D. Edwards (NAU), 19 March 1981.
October 2002. Norfolk NMP.
A complex cropmark enclosure site of probable Roman date is visible on aerial photographs to the southwest of Stiffkey village. The site consists of several rectilinear enclosures and associated fields, tracks and ditches. Roman finds have been recovered near this site (NHER 17703). The morphology of the enclosures and fields would also suggest a broadly Roman date. The site is likely to represent an area of Roman settlement of farmsteads and field systems, although it is possible that the site may have developed in the Late Iron Age or perhaps continued into the Saxon period. It would appear that the more complex areas of cropmarks, such as at TF 9672 4261, represent more than one phase of settlement. The more curvilinear components of the site may also be broadly earlier or later in date than the more rectilinear and regular Roman enclosures.

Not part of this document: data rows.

Q: What does DD-PBE0 give for H interstitial in amorphous Ga-Zn-O (Ga:Zn = 5:1) (sample size 32 (sites that can act as electron traps), Fermi level at E_C) (remark: a learned potential made the glass)?
A: The sites stable in the -1 charge state, as a share of all sites is 100 %.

Calculated properties

[AMSET without the carriers' screening of phonons (r2SCAN's bands fitted to HSE06's, with spin-orbit coupling)] tetragonal MgP2 [I4_122]: share of polar phonons in the pure crystal's scattering of electrons at 600 K = 98 %, ratio of the best axis's peak power factor with electrons at 600 K by AMSET to the worst axis's at that doping = 2.6, peak power factor with electrons at 600 K by AMSET along the best axis = 24.8 μW/(cm K²), conductivity with 10¹⁹ electrons per cm³ at 600 K by AMSET = 114 S/cm, mobility with 10¹⁹ electrons per cm³ at 600 K by AMSET = 71 cm²/(V s)
[AMSET without the carriers' screening of phonons (r2SCAN's bands fitted to HSE06's, with spin-orbit coupling)] tetragonal Si2BP [I-42d]: share of polar phonons in the pure crystal's scattering of electrons at 600 K = 69 %, ratio of the best axis's peak power factor with electrons at 600 K by AMSET to the worst axis's at that doping = 3.3, peak power factor with electrons at 600 K by AMSET along the best axis = 58.7 μW/(cm K²), conductivity with 10¹⁹ electrons per cm³ at 600 K by AMSET = 202 S/cm, mobility with 10¹⁹ electrons per cm³ at 600 K by AMSET = 126 cm²/(V s)
[AMSET without the carriers' screening of phonons (r2SCAN's bands fitted to HSE06's, with spin-orbit coupling)] rhombohedral HgZnSeS [R3m]: share of polar phonons in the pure crystal's scattering of electrons at 600 K = 96 %, ratio of the best axis's peak power factor with electrons at 600 K by AMSET to the worst axis's at that doping = 1.1, peak power factor with electrons at 600 K by AMSET along the best axis = 3.8 μW/(cm K²), conductivity with 10¹⁹ electrons per cm³ at 600 K by AMSET = 194 S/cm, mobility with 10¹⁹ electrons per cm³ at 600 K by AMSET = 121 cm²/(V s)
[AMSET without the carriers' screening of phonons (r2SCAN's bands fitted to HSE06's, with spin-orbit coupling)] orthorhombic MgHg2Se3 [Imm2]: share of polar phonons in the pure crystal's scattering of electrons at 600 K = 98 %, ratio of the best axis's peak power factor with electrons at 600 K by AMSET to the worst axis's at that doping = 1.1, peak power factor with electrons at 600 K by AMSET along the best axis = 3.2 μW/(cm K²), conductivity with 10¹⁹ electrons per cm³ at 600 K by AMSET = 191 S/cm, mobility with 10¹⁹ electrons per cm³ at 600 K by AMSET = 119 cm²/(V s)
[AMSET without the carriers' screening of phonons (r2SCAN's bands fitted to HSE06's, with spin-orbit coupling)] tetragonal Cd5TeS4 [I-4m2]: share of polar phonons in the pure crystal's scattering of electrons at 600 K = 96 %, ratio of the best axis's peak power factor with electrons at 600 K by AMSET to the worst axis's at that doping = 1.1, peak power factor with electrons at 600 K by AMSET along the best axis = 3.7 μW/(cm K²), conductivity with 10¹⁹ electrons per cm³ at 600 K by AMSET = 126 S/cm, mobility with 10¹⁹ electrons per cm³ at 600 K by AMSET = 79 cm²/(V s)
[AMSET without the carriers' screening of phonons (r2SCAN's bands fitted to HSE06's, with spin-orbit coupling)] orthorhombic RbAs [P2_12_12_1]: share of polar phonons in the pure crystal's scattering of electrons at 600 K = 96 %, ratio of the best axis's peak power factor with electrons at 600 K by AMSET to the worst axis's at that doping = 9.8, peak power factor with electrons at 600 K by AMSET along the best axis = 6.9 μW/(cm K²), conductivity with 10¹⁹ electrons per cm³ at 600 K by AMSET = 17 S/cm, mobility with 10¹⁹ electrons per cm³ at 600 K by AMSET = 10 cm²/(V s)
[AMSET without the carriers' screening of phonons (r2SCAN's bands fitted to HSE06's, with spin-orbit coupling)] sulvanite-type Cu3VTe4: share of polar phonons in the pure crystal's scattering of electrons at 600 K = 92 %, ratio of the best axis's peak power factor with electrons at 600 K by AMSET to the worst axis's at that doping = 1.0, peak power factor with electrons at 600 K by AMSET along the best axis = 56.0 μW/(cm K²), conductivity with 10¹⁹ electrons per cm³ at 600 K by AMSET = 37 S/cm, mobility with 10¹⁹ electrons per cm³ at 600 K by AMSET = 23 cm²/(V s)
[AMSET without the carriers' screening of phonons (r2SCAN's bands fitted to HSE06's, with spin-orbit coupling)] tetragonal Li2InAlSe4 [I-4]: share of polar phonons in the pure crystal's scattering of electrons at 600 K = 97 %, ratio of the best axis's peak power factor with electrons at 600 K by AMSET to the worst axis's at that doping = 1.5, peak power factor with electrons at 600 K by AMSET along the best axis = 3.1 μW/(cm K²), conductivity with 10¹⁹ electrons per cm³ at 600 K by AMSET = 47 S/cm, mobility with 10¹⁹ electrons per cm³ at 600 K by AMSET = 29 cm²/(V s)
[AMSET without the carriers' screening of phonons (r2SCAN's bands fitted to HSE06's, with spin-orbit coupling)] HgIn2S4 [Fd-3m]: share of polar phonons in the pure crystal's scattering of electrons at 600 K = 98 %, ratio of the best axis's peak power factor with electrons at 600 K by AMSET to the worst axis's at that doping = 1.0, peak power factor with electrons at 600 K by AMSET along the best axis = 3.1 μW/(cm K²), conductivity with 10¹⁹ electrons per cm³ at 600 K by AMSET = 175 S/cm, mobility with 10¹⁹ electrons per cm³ at 600 K by AMSET = 110 cm²/(V s)
[AMSET without the carriers' screening of phonons (r2SCAN's bands fitted to HSE06's, with spin-orbit coupling)] hexagonal AlTe [P6_3/mmc]: share of polar phonons in the pure crystal's scattering of electrons at 600 K = 79 %, ratio of the best axis's peak power factor with electrons at 600 K by AMSET to the worst axis's at that doping = 1.5, peak power factor with electrons at 600 K by AMSET along the best axis = 36.2 μW/(cm K²), conductivity with 10¹⁹ electrons per cm³ at 600 K by AMSET = 75 S/cm, mobility with 10¹⁹ electrons per cm³ at 600 K by AMSET = 47 cm²/(V s)
[AMSET without the carriers' screening of phonons (r2SCAN's bands fitted to HSE06's, with spin-orbit coupling)] tetragonal Ba2ZnN2 [I4/mmm]: share of polar phonons in the pure crystal's scattering of electrons at 600 K = 96 %, ratio of the best axis's peak power factor with electrons at 600 K by AMSET to the worst axis's at that doping = 3.2, peak power factor with electrons at 600 K by AMSET along the best axis = 12.7 μW/(cm K²), conductivity with 10¹⁹ electrons per cm³ at 600 K by AMSET = 10 S/cm, mobility with 10¹⁹ electrons per cm³ at 600 K by AMSET = 6 cm²/(V s)
[AMSET without the carriers' screening of phonons (r2SCAN's bands fitted to HSE06's, with spin-orbit coupling)] monoclinic BaIn2As2 [P2/m]: share of polar phonons in the pure crystal's scattering of electrons at 600 K = 97 %, ratio of the best axis's peak power factor with electrons at 600 K by AMSET to the worst axis's at that doping = 4.7, peak power factor with electrons at 600 K by AMSET along the best axis = 9.0 μW/(cm K²), conductivity with 10¹⁹ electrons per cm³ at 600 K by AMSET = 253 S/cm, mobility with 10¹⁹ electrons per cm³ at 600 K by AMSET = 158 cm²/(V s)
[AMSET without the carriers' screening of phonons (r2SCAN's bands fitted to HSE06's, with spin-orbit coupling)] monticellite (CaMgSiO4) [Pnma]: share of polar phonons in the pure crystal's scattering of electrons at 600 K = 99 %, ratio of the best axis's peak power factor with electrons at 600 K by AMSET to the worst axis's at that doping = 1.1, peak power factor with electrons at 600 K by AMSET along the best axis = 1.5 μW/(cm K²), conductivity with 10¹⁹ electrons per cm³ at 600 K by AMSET = 16 S/cm, mobility with 10¹⁹ electrons per cm³ at 600 K by AMSET = 10 cm²/(V s)
[AMSET without the carriers' screening of phonons (r2SCAN's bands fitted to HSE06's, with spin-orbit coupling)] chalcopyrite ZnSnP2, temperature: 600, bands: hse06, carriers: electrons, doping: 19: share of polar phonons in the pure crystal's scattering of electrons at 600 K = 89 %, rate at which polar phonons scatter electrons in the pure crystal at 600 K = 17.1 per ps, conductivity with 10¹⁹ electrons per cm³ at 600 K by AMSET = 407 S/cm, Seebeck coefficient with 10¹⁹ electrons per cm³ at 600 K by AMSET = -218 μV/K
[AMSET without the carriers' screening of phonons (r2SCAN's bands fitted to HSE06's, with spin-orbit coupling)] B3 AlAs: share of polar phonons in the pure crystal's scattering of electrons at 600 K = 87 %, ratio of the best axis's peak power factor with electrons at 600 K by AMSET to the worst axis's at that doping = 1.0, peak power factor with electrons at 600 K by AMSET along the best axis = 26.2 μW/(cm K²), conductivity with 10¹⁹ electrons per cm³ at 600 K by AMSET = 123 S/cm, mobility with 10¹⁹ electrons per cm³ at 600 K by AMSET = 77 cm²/(V s)
[AMSET without the carriers' screening of phonons (r2SCAN's bands fitted to HSE06's, with spin-orbit coupling)] ZnSc2Se4 [Fd-3m]: share of polar phonons in the pure crystal's scattering of electrons at 600 K = 100 %, ratio of the best axis's peak power factor with electrons at 600 K by AMSET to the worst axis's at that doping = 1.0, peak power factor with electrons at 600 K by AMSET along the best axis = 4.0 μW/(cm K²), conductivity with 10¹⁹ electrons per cm³ at 600 K by AMSET = 70 S/cm, mobility with 10¹⁹ electrons per cm³ at 600 K by AMSET = 43 cm²/(V s)
[AMSET without the carriers' screening of phonons (r2SCAN's bands fitted to HSE06's, with spin-orbit coupling)] monoclinic AsS2 [P2_1]: share of polar phonons in the pure crystal's scattering of electrons at 600 K = 92 %, ratio of the best axis's peak power factor with electrons at 600 K by AMSET to the worst axis's at that doping = 25.2, peak power factor with electrons at 600 K by AMSET along the best axis = 27.8 μW/(cm K²), conductivity with 10¹⁹ electrons per cm³ at 600 K by AMSET = 19 S/cm, mobility with 10¹⁹ electrons per cm³ at 600 K by AMSET = 12 cm²/(V s)
[AMSET without the carriers' screening of phonons (r2SCAN's bands fitted to HSE06's, with spin-orbit coupling)] orthorhombic Y3GaS6 [Cmc2_1]: share of polar phonons in the pure crystal's scattering of electrons at 600 K = 98 %, ratio of the best axis's peak power factor with electrons at 600 K by AMSET to the worst axis's at that doping = 2.6, peak power factor with electrons at 600 K by AMSET along the best axis = 10.6 μW/(cm K²), conductivity with 10¹⁹ electrons per cm³ at 600 K by AMSET = 9 S/cm, mobility with 10¹⁹ electrons per cm³ at 600 K by AMSET = 5 cm²/(V s)
[AMSET without the carriers' screening of phonons (r2SCAN's bands fitted to HSE06's, with spin-orbit coupling)] 1T-SnS2: share of polar phonons in the pure crystal's scattering of electrons at 600 K = 91 %, ratio of the best axis's peak power factor with electrons at 600 K by AMSET to the worst axis's at that doping = 4.3, peak power factor with electrons at 600 K by AMSET along the best axis = 23.8 μW/(cm K²), conductivity with 10¹⁹ electrons per cm³ at 600 K by AMSET = 33 S/cm, mobility with 10¹⁹ electrons per cm³ at 600 K by AMSET = 20 cm²/(V s)
[AMSET without the carriers' screening of phonons (r2SCAN's bands fitted to HSE06's, with spin-orbit coupling)] defect chalcopyrite ZnIn2Se4: share of polar phonons in the pure crystal's scattering of electrons at 600 K = 97 %, ratio of the best axis's peak power factor with electrons at 600 K by AMSET to the worst axis's at that doping = 1.2, peak power factor with electrons at 600 K by AMSET along the best axis = 4.3 μW/(cm K²), conductivity with 10¹⁹ electrons per cm³ at 600 K by AMSET = 131 S/cm, mobility with 10¹⁹ electrons per cm³ at 600 K by AMSET = 82 cm²/(V s)
[AMSET without the carriers' screening of phonons (r2SCAN's bands fitted to HSE06's, with spin-orbit coupling)] PbLa2Te4 [I-42d]: share of polar phonons in the pure crystal's scattering of electrons at 600 K = 99 %, ratio of the best axis's peak power factor with electrons at 600 K by AMSET to the worst axis's at that doping = 5.1, peak power factor with electrons at 600 K by AMSET along the best axis = 9.4 μW/(cm K²), conductivity with 10¹⁹ electrons per cm³ at 600 K by AMSET = 15 S/cm, mobility with 10¹⁹ electrons per cm³ at 600 K by AMSET = 9 cm²/(V s)
[r²SCAN] rhombohedral ZnAlSbTe [R3m], temperature: 600, carriers: electrons, doping: 19: share of polar phonons in the pure crystal's scattering of electrons at 600 K = 90 %, rate at which polar phonons scatter electrons in the pure crystal at 600 K = 33.1 per ps, electrons' deformation potential = 4.1 eV, electronic permittivity, as AMSET was given it = 9.0
[r²SCAN] chalcopyrite CuGaTe2 [I-42d], temperature: 600, carriers: electrons, doping: 19: share of polar phonons in the pure crystal's scattering of electrons at 600 K = 83 %, rate at which polar phonons scatter electrons in the pure crystal at 600 K = 19.0 per ps, conductivity with 10¹⁹ electrons per cm³ at 600 K by AMSET = 333 S/cm, electrons' deformation potential = 7.0 eV, electronic permittivity, as AMSET was given it = 11.7, static permittivity, as AMSET was given it = 13.5
[AMSET without the carriers' screening of phonons (r2SCAN's bands fitted to HSE06's, with spin-orbit coupling)] wurtzite-stannite Cu2CdGeS4 [Pmn21]: share of polar phonons in the pure crystal's scattering of electrons at 600 K = 93 %, ratio of the best axis's peak power factor with electrons at 600 K by AMSET to the worst axis's at that doping = 1.2, peak power factor with electrons at 600 K by AMSET along the best axis = 6.4 μW/(cm K²), conductivity with 10¹⁹ electrons per cm³ at 600 K by AMSET = 158 S/cm, mobility with 10¹⁹ electrons per cm³ at 600 K by AMSET = 98 cm²/(V s)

The clearest of the cropmark enclosures is centred on TF 9660 4256. The enclosure is rectilinear with rounded corners and measuring 50m by 40m. It has internal subdivisions, including an inner parallel ditch running alongside the northwestern enclosure ditch, defining an elongated corridor or passage, 34m by 5m. To the east of this, centred on TF 9670 4262, is a square enclosure visible only on the 1970 Ordnance Survey aerial photographs (S1). This measures approximately 40m square and has rounded corners and may have an entrance to the north, suggested by a 5m wide gap. A wider gap in the ditch to the south may have been created by a break in the cropmark response or masking of the feature. This square enclosure appears to have a possible annexed or conjoined enclosure, centred on TF 9673 4262 and measuring 50m by 35m. This eastern annexe or associated enclosure is considerably more curvilinear in shape, although it does have rectangular internal subdivisions, approximately 23m by 12m. The cropmarks in this area are quite complex and suggest several phases of enclosure and boundaries. As suggested above it is possible that the more curvilinear enclosure elements are earlier or later than the main part of the site, although both enclosures are broadly aligned the same as the rectilinear enclosure to the west. Conjoined to the northeast of this eastern enclosure is a pair of parallel ditches forming a possible wide trackway or elongated enclosed area, 9m wide. The northern ditch turns to form a rounded corner and may well define the edge of a field or additional enclosure. A similar arrangement of ditches is visible to the northeast, centred on TF 9685 4271, again possibly defining part of a sub-rectangular enclosure or field, at least 50m by 35m.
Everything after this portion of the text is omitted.